Opening track “La Verdad” is a six and a half minute indication of what’s to come. All starts relatively straightforward and salsa-like, albeit with a funk wah-wah riff leading the way, but then something magical happens, tropical horns and an organ suddenly battle it out before a short bridge dominated by a hallucinatory keyboard pattern shifts the song somewhere else entirely for just a few seconds. Then the original riff comes back, though this time the guitar has been replaced by a Brazilian cuíca, and a call-and-response routine between horns and vocals are now getting all the attention, and there’s still two minutes to go.

As an introduction to what Bio-Ritmo are capable of it doesn’t really get much better than the title track… except it does. “Dina’s Mambo” is seriously funky with a series of highly percussive horn and organ jabs punctuating an incessant groove, one that slips between bombast and quietude yet always remaining delightfully, danceably sublime.
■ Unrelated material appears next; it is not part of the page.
r2SCAN+U predicts that YCu₃InTc₃O₁₂ (space group R-3, rhombohedral) has an E(lowest collinear) − E(noncollinear) of 3.7 meV per magnetic atom, an energy gain of noncollinear order at fixed geometry of 2.3 meV per magnetic atom, an E(lowest coplanar or collinear) − E(noncoplanar) of 0.0 meV per magnetic atom, a stabilisation energy of the lowest-energy order found (collinear or non-collinear) with respect to the candidate's own magnetic order of 3.7 meV per magnetic atom, an angle between the nearest non-collinear spins of 139 deg and a net magnetization per magnetic atom after relaxation of the spin directions of 0.62 Bohr magnetons. r2SCAN+U predicts that Fe₃ScO₆ (iron scandium oxide) (space group Ia-3, cubic) has an E(lowest collinear) − E(noncollinear) of 9.9 meV per magnetic atom, an energy gain of noncollinear order at fixed geometry of 12.2 meV per magnetic atom, an E(lowest coplanar or collinear) − E(noncoplanar) of 2.8 meV per magnetic atom, a stabilisation energy of the lowest-energy order found (collinear or non-collinear) with respect to the candidate's own magnetic order of 10.8 meV per magnetic atom, an angle between the nearest non-collinear spins of 120 deg and a net magnetization per magnetic atom after relaxation of the spin directions of 0.00 Bohr magnetons. r2SCAN+rVV10 gives Cr₆SbSe₅ (space group P-62m, hexagonal) an E(lowest collinear) − E(noncollinear) of 0.0 meV per magnetic atom, an energy gain of noncollinear order at fixed geometry of 0.0 meV per magnetic atom, an E(lowest coplanar or collinear) − E(noncoplanar) of 0.0 meV per magnetic atom, a stabilisation energy of the lowest-energy order found (collinear or non-collinear) with respect to the candidate's own magnetic order of 0.0 meV per magnetic atom, a net magnetization per magnetic atom after relaxation of the spin directions of 3.83 Bohr magnetons and a μ₀M (noncollinearity allowed) of 1.15 T. LDA gives LaMn2Si2 (space group I4/mmm) an E(lowest collinear) − E(noncollinear) of 38.6 meV per magnetic atom, an energy gain of noncollinear order at fixed geometry of 38.6 meV per magnetic atom, an E(lowest coplanar or collinear) − E(noncoplanar) of 0.0 meV per magnetic atom, a stabilisation energy of the lowest-energy order found (collinear or non-collinear) with respect to the candidate's own magnetic order of 38.6 meV per magnetic atom, an angle between the nearest non-collinear spins of 111 deg and a net magnetization per magnetic atom after relaxation of the spin directions of 1.56 Bohr magnetons. r2SCAN+U gives Fe₃GaVO₈ (iron gallium vanadium oxide) (space group Cm, monoclinic) an E(lowest collinear) − E(noncollinear) of 1.4 meV per magnetic atom, an energy gain of noncollinear order at fixed geometry of 0.9 meV per magnetic atom, an E(lowest coplanar or collinear) − E(noncoplanar) of 0.0 meV per magnetic atom, a stabilisation energy of the lowest-energy order found (collinear or non-collinear) with respect to the candidate's own magnetic order of 1.4 meV per magnetic atom, an angle between the nearest non-collinear spins of 8 deg and a net magnetization per magnetic atom after relaxation of the spin directions of 1.73 Bohr magnetons. r2SCAN predicts that Mn₂Pd intermetallic (space group Cmmm, orthorhombic) has an E(lowest collinear) − E(noncollinear) of 0.0 meV per magnetic atom, an energy gain of noncollinear order at fixed geometry of 0.0 meV per magnetic atom, an E(lowest coplanar or collinear) − E(noncoplanar) of 0.0 meV per magnetic atom, a stabilisation energy of the lowest-energy order found (collinear or non-collinear) with respect to the candidate's own magnetic order of 0.0 meV per magnetic atom, a net magnetization per magnetic atom after relaxation of the spin directions of 0.00 Bohr magnetons and a μ₀M (noncollinearity allowed) of 0.00 T. r2SCAN+U gives CaMn2Fe14O24 (space group C2/m) an E(lowest collinear) − E(noncollinear) of 0.0 meV per magnetic atom, an energy gain of noncollinear order at fixed geometry of 0.0 meV per magnetic atom, an E(lowest coplanar or collinear) − E(noncoplanar) of 0.0 meV per magnetic atom, a stabilisation energy of the lowest-energy order found (collinear or non-collinear) with respect to the candidate's own magnetic order of 0.0 meV per magnetic atom, a net magnetization per magnetic atom after relaxation of the spin directions of 2.50 Bohr magnetons and a μ₀M (noncollinearity allowed) of 1.00 T. r2SCAN+rVV10 gives CuFe₂SnC₂O₄F₁₂ (space group C2/c, monoclinic) an E(lowest collinear) − E(noncollinear) of 7.9 meV per magnetic atom, an energy gain of noncollinear order at fixed geometry of 7.1 meV per magnetic atom, an E(lowest coplanar or collinear) − E(noncoplanar) of 0.0 meV per magnetic atom, a stabilisation energy of the lowest-energy order found (collinear or non-collinear) with respect to the candidate's own magnetic order of 7.9 meV per magnetic atom, an angle between the nearest non-collinear spins of 122 deg and a net magnetization per magnetic atom after relaxation of the spin directions of 1.22 Bohr magnetons. r2SCAN gives Ba₂Sr₂MnFeTaWO₁₂ (space group Cc, monoclinic) an E(lowest collinear) − E(noncollinear) of 0.0 meV per magnetic atom, an energy gain of noncollinear order at fixed geometry of 0.0 meV per magnetic atom, an E(lowest coplanar or collinear) − E(noncoplanar) of 0.0 meV per magnetic atom, a stabilisation energy of the lowest-energy order found (collinear or non-collinear) with respect to the candidate's own magnetic order of 0.0 meV per magnetic atom, a net magnetization per magnetic atom after relaxation of the spin directions of 0.00 Bohr magnetons and a μ₀M (noncollinearity allowed) of 0.00 T. r2SCAN predicts that MgMn2Zn (space group Fm-3m) has an E(lowest collinear) − E(noncollinear) of 27.1 meV per magnetic atom, an energy gain of noncollinear order at fixed geometry of 23.1 meV per magnetic atom, an E(lowest coplanar or collinear) − E(noncoplanar) of 0.0 meV per magnetic atom, a stabilisation energy of the lowest-energy order found (collinear or non-collinear) with respect to the candidate's own magnetic order of 27.1 meV per magnetic atom, an angle between the nearest non-collinear spins of 119 deg and a net magnetization per magnetic atom after relaxation of the spin directions of 1.96 Bohr magnetons. r2SCAN predicts that Tb₁₃Cr₃Ge₂Te₁₂ (space group P4mm, tetragonal) has an E(lowest collinear) − E(noncollinear) of 0.0 meV per magnetic atom, an energy gain of noncollinear order at fixed geometry of 0.0 meV per magnetic atom, an E(lowest coplanar or collinear) − E(noncoplanar) of 0.0 meV per magnetic atom and a stabilisation energy of the lowest-energy order found (collinear or non-collinear) with respect to the candidate's own magnetic order of 0.0 meV per magnetic atom. r2SCAN+U+rVV10 predicts that Fe₉(OH)₂₇·5H₂O (space group P1, triclinic) has an E(lowest collinear) − E(noncollinear) of 8.7 meV per magnetic atom, an energy gain of noncollinear order at fixed geometry of 8.1 meV per magnetic atom, an E(lowest coplanar or collinear) − E(noncoplanar) of 0.0 meV per magnetic atom, a stabilisation energy of the lowest-energy order found (collinear or non-collinear) with respect to the candidate's own magnetic order of 8.7 meV per magnetic atom, an angle between the nearest non-collinear spins of 121 deg and a net magnetization per magnetic atom after relaxation of the spin directions of 0.00 Bohr magnetons.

“Carnaval”, which also makes good use of the cuíca (and which is the only massive deviation from typical salsa instrumentation), is the kind of track that you know would blow you away live. It mixes a ridiculously high tempo groove with a fluctuating keyboard groove and exaltative spoken-word vocals. The moment when the horn section cuts in halfway through the sax solo before speeding off into some strange Arabic shapes is one of the many delights of the album.

There are only eight tracks on La Verdad but within those tracks are packed more quality salsa grooves and innovations than many bands will ever accrue in their careers. Most importantly, it also manages to be an album that can be enjoyed via headphones or with your feet on the dancefloor, and this is something that many dance-orientated Latin albums miss, too often are they slaves to the rhythm. Give me La Verdad any day of the week.